## [What to produce]
For every line in the material, print that line exactly.

## [Supplied material]
• • • •

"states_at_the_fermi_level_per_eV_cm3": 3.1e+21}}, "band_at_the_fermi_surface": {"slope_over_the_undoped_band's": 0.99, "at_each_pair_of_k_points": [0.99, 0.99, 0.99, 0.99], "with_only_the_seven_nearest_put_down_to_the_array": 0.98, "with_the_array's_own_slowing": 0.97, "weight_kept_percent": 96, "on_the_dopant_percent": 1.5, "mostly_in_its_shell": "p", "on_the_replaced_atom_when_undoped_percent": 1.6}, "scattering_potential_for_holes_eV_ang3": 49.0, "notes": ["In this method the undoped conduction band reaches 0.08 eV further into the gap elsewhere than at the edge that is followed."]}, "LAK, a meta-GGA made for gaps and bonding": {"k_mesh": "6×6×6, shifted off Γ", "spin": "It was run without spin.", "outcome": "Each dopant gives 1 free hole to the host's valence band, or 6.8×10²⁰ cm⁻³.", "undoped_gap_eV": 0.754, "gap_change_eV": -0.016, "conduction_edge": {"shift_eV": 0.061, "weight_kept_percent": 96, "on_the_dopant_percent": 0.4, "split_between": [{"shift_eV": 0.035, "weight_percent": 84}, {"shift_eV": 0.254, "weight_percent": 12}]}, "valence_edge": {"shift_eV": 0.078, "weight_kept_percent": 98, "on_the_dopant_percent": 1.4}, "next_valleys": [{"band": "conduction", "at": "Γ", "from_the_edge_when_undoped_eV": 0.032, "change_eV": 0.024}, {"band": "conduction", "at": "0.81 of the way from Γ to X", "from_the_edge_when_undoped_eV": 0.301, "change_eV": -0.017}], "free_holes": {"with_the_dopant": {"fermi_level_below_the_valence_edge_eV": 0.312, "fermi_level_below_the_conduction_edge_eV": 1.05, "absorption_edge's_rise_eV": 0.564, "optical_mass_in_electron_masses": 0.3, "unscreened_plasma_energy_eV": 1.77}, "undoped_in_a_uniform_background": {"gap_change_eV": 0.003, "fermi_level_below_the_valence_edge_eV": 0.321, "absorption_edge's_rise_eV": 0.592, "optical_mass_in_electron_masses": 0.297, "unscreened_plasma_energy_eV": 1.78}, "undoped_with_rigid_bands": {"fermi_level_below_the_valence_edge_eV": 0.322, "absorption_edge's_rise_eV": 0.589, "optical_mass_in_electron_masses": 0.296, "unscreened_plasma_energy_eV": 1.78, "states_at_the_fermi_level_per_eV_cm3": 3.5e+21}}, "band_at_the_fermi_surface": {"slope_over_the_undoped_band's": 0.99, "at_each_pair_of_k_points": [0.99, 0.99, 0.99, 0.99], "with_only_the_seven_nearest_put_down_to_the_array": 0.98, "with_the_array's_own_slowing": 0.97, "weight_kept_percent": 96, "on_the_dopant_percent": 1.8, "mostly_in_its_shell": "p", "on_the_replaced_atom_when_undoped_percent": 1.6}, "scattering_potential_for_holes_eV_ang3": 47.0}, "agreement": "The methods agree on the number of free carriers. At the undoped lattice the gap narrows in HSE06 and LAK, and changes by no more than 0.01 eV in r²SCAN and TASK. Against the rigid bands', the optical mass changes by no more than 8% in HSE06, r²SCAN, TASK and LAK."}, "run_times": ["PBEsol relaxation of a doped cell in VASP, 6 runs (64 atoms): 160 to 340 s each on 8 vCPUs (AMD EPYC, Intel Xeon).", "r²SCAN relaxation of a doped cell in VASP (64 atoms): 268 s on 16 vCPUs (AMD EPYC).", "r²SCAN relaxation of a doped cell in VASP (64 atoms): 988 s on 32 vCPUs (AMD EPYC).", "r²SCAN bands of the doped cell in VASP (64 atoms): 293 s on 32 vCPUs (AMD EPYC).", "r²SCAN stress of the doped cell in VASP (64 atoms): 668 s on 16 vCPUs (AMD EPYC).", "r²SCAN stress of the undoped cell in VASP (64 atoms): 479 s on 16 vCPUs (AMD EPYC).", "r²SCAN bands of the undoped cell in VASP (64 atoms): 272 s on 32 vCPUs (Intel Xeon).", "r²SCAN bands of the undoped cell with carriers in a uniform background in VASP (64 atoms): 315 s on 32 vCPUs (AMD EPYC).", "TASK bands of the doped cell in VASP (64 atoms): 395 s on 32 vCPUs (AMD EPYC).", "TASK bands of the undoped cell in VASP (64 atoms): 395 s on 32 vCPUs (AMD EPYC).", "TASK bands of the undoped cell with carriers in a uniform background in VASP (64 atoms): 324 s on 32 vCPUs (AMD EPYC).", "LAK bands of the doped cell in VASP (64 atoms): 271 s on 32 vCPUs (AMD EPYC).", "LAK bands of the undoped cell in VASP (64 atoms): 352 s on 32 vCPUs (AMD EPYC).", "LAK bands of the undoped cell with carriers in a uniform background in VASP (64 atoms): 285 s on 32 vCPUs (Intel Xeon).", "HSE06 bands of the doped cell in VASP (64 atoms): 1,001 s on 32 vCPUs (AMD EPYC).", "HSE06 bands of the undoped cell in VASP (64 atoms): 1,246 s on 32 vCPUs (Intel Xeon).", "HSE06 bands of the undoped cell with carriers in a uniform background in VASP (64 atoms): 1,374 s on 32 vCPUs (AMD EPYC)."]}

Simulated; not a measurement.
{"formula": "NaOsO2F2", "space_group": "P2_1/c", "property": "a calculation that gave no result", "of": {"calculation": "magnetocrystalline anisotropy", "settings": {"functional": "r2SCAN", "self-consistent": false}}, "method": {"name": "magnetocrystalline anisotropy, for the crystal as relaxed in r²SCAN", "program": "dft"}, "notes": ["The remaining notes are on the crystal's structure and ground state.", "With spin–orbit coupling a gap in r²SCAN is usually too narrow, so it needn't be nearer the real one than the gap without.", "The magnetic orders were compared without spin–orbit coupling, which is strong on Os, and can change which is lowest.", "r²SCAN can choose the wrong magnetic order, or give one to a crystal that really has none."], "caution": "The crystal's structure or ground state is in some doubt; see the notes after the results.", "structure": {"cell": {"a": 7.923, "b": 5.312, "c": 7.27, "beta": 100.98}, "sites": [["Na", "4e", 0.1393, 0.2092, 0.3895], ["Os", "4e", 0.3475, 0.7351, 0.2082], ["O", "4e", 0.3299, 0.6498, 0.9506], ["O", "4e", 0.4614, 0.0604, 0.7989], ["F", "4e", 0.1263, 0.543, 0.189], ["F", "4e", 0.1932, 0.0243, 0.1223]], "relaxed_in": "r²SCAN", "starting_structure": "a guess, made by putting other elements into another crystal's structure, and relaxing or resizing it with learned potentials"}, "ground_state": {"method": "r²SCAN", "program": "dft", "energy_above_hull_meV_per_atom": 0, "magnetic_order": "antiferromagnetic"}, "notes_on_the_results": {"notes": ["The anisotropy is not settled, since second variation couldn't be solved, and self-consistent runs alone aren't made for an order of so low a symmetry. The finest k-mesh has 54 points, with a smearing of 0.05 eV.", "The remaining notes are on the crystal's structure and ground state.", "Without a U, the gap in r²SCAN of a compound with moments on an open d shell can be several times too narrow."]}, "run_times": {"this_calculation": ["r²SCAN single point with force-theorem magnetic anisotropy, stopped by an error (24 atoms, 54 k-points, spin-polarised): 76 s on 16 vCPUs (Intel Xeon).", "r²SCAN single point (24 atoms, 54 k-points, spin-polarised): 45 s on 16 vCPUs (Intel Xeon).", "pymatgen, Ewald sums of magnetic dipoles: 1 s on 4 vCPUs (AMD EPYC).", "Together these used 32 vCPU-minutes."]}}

• • • •

## [Answer to the exercise]
"states_at_the_fermi_level_per_eV_cm3": 3.1e+21}}, "band_at_the_fermi_surface": {"slope_over_the_undoped_band's": 0.99, "at_each_pair_of_k_points": [0.99, 0.99, 0.99, 0.99], "with_only_the_seven_nearest_put_down_to_the_array": 0.98, "with_the_array's_own_slowing": 0.97, "weight_kept_percent": 96, "on_the_dopant_percent": 1.5, "mostly_in_its_shell": "p", "on_the_replaced_atom_when_undoped_percent": 1.6}, "scattering_potential_for_holes_eV_ang3": 49.0, "notes": ["In this method the undoped conduction band reaches 0.08 eV further into the gap elsewhere than at the edge that is followed."]}, "LAK, a meta-GGA made for gaps and bonding": {"k_mesh": "6×6×6, shifted off Γ", "spin": "It was run without spin.", "outcome": "Each dopant gives 1 free hole to the host's valence band, or 6.8×10²⁰ cm⁻³.", "undoped_gap_eV": 0.754, "gap_change_eV": -0.016, "conduction_edge": {"shift_eV": 0.061, "weight_kept_percent": 96, "on_the_dopant_percent": 0.4, "split_between": [{"shift_eV": 0.035, "weight_percent": 84}, {"shift_eV": 0.254, "weight_percent": 12}]}, "valence_edge": {"shift_eV": 0.078, "weight_kept_percent": 98, "on_the_dopant_percent": 1.4}, "next_valleys": [{"band": "conduction", "at": "Γ", "from_the_edge_when_undoped_eV": 0.032, "change_eV": 0.024}, {"band": "conduction", "at": "0.81 of the way from Γ to X", "from_the_edge_when_undoped_eV": 0.301, "change_eV": -0.017}], "free_holes": {"with_the_dopant": {"fermi_level_below_the_valence_edge_eV": 0.312, "fermi_level_below_the_conduction_edge_eV": 1.05, "absorption_edge's_rise_eV": 0.564, "optical_mass_in_electron_masses": 0.3, "unscreened_plasma_energy_eV": 1.77}, "undoped_in_a_uniform_background": {"gap_change_eV": 0.003, "fermi_level_below_the_valence_edge_eV": 0.321, "absorption_edge's_rise_eV": 0.592, "optical_mass_in_electron_masses": 0.297, "unscreened_plasma_energy_eV": 1.78}, "undoped_with_rigid_bands": {"fermi_level_below_the_valence_edge_eV": 0.322, "absorption_edge's_rise_eV": 0.589, "optical_mass_in_electron_masses": 0.296, "unscreened_plasma_energy_eV": 1.78, "states_at_the_fermi_level_per_eV_cm3": 3.5e+21}}, "band_at_the_fermi_surface": {"slope_over_the_undoped_band's": 0.99, "at_each_pair_of_k_points": [0.99, 0.99, 0.99, 0.99], "with_only_the_seven_nearest_put_down_to_the_array": 0.98, "with_the_array's_own_slowing": 0.97, "weight_kept_percent": 96, "on_the_dopant_percent": 1.8, "mostly_in_its_shell": "p", "on_the_replaced_atom_when_undoped_percent": 1.6}, "scattering_potential_for_holes_eV_ang3": 47.0}, "agreement": "The methods agree on the number of free carriers. At the undoped lattice the gap narrows in HSE06 and LAK, and changes by no more than 0.01 eV in r²SCAN and TASK. Against the rigid bands', the optical mass changes by no more than 8% in HSE06, r²SCAN, TASK and LAK."}, "run_times": ["PBEsol relaxation of a doped cell in VASP, 6 runs (64 atoms): 160 to 340 s each on 8 vCPUs (AMD EPYC, Intel Xeon).", "r²SCAN relaxation of a doped cell in VASP (64 atoms): 268 s on 16 vCPUs (AMD EPYC).", "r²SCAN relaxation of a doped cell in VASP (64 atoms): 988 s on 32 vCPUs (AMD EPYC).", "r²SCAN bands of the doped cell in VASP (64 atoms): 293 s on 32 vCPUs (AMD EPYC).", "r²SCAN stress of the doped cell in VASP (64 atoms): 668 s on 16 vCPUs (AMD EPYC).", "r²SCAN stress of the undoped cell in VASP (64 atoms): 479 s on 16 vCPUs (AMD EPYC).", "r²SCAN bands of the undoped cell in VASP (64 atoms): 272 s on 32 vCPUs (Intel Xeon).", "r²SCAN bands of the undoped cell with carriers in a uniform background in VASP (64 atoms): 315 s on 32 vCPUs (AMD EPYC).", "TASK bands of the doped cell in VASP (64 atoms): 395 s on 32 vCPUs (AMD EPYC).", "TASK bands of the undoped cell in VASP (64 atoms): 395 s on 32 vCPUs (AMD EPYC).", "TASK bands of the undoped cell with carriers in a uniform background in VASP (64 atoms): 324 s on 32 vCPUs (AMD EPYC).", "LAK bands of the doped cell in VASP (64 atoms): 271 s on 32 vCPUs (AMD EPYC).", "LAK bands of the undoped cell in VASP (64 atoms): 352 s on 32 vCPUs (AMD EPYC).", "LAK bands of the undoped cell with carriers in a uniform background in VASP (64 atoms): 285 s on 32 vCPUs (Intel Xeon).", "HSE06 bands of the doped cell in VASP (64 atoms): 1,001 s on 32 vCPUs (AMD EPYC).", "HSE06 bands of the undoped cell in VASP (64 atoms): 1,246 s on 32 vCPUs (Intel Xeon).", "HSE06 bands of the undoped cell with carriers in a uniform background in VASP (64 atoms): 1,374 s on 32 vCPUs (AMD EPYC)."]}

Simulated; not a measurement.
{"formula": "NaOsO2F2", "space_group": "P2_1/c", "property": "a calculation that gave no result", "of": {"calculation": "magnetocrystalline anisotropy", "settings": {"functional": "r2SCAN", "self-consistent": false}}, "method": {"name": "magnetocrystalline anisotropy, for the crystal as relaxed in r²SCAN", "program": "dft"}, "notes": ["The remaining notes are on the crystal's structure and ground state.", "With spin–orbit coupling a gap in r²SCAN is usually too narrow, so it needn't be nearer the real one than the gap without.", "The magnetic orders were compared without spin–orbit coupling, which is strong on Os, and can change which is lowest.", "r²SCAN can choose the wrong magnetic order, or give one to a crystal that really has none."], "caution": "The crystal's structure or ground state is in some doubt; see the notes after the results.", "structure": {"cell": {"a": 7.923, "b": 5.312, "c": 7.27, "beta": 100.98}, "sites": [["Na", "4e", 0.1393, 0.2092, 0.3895], ["Os", "4e", 0.3475, 0.7351, 0.2082], ["O", "4e", 0.3299, 0.6498, 0.9506], ["O", "4e", 0.4614, 0.0604, 0.7989], ["F", "4e", 0.1263, 0.543, 0.189], ["F", "4e", 0.1932, 0.0243, 0.1223]], "relaxed_in": "r²SCAN", "starting_structure": "a guess, made by putting other elements into another crystal's structure, and relaxing or resizing it with learned potentials"}, "ground_state": {"method": "r²SCAN", "program": "dft", "energy_above_hull_meV_per_atom": 0, "magnetic_order": "antiferromagnetic"}, "notes_on_the_results": {"notes": ["The anisotropy is not settled, since second variation couldn't be solved, and self-consistent runs alone aren't made for an order of so low a symmetry. The finest k-mesh has 54 points, with a smearing of 0.05 eV.", "The remaining notes are on the crystal's structure and ground state.", "Without a U, the gap in r²SCAN of a compound with moments on an open d shell can be several times too narrow."]}, "run_times": {"this_calculation": ["r²SCAN single point with force-theorem magnetic anisotropy, stopped by an error (24 atoms, 54 k-points, spin-polarised): 76 s on 16 vCPUs (Intel Xeon).", "r²SCAN single point (24 atoms, 54 k-points, spin-polarised): 45 s on 16 vCPUs (Intel Xeon).", "pymatgen, Ewald sums of magnetic dipoles: 1 s on 4 vCPUs (AMD EPYC).", "Together these used 32 vCPU-minutes."]}}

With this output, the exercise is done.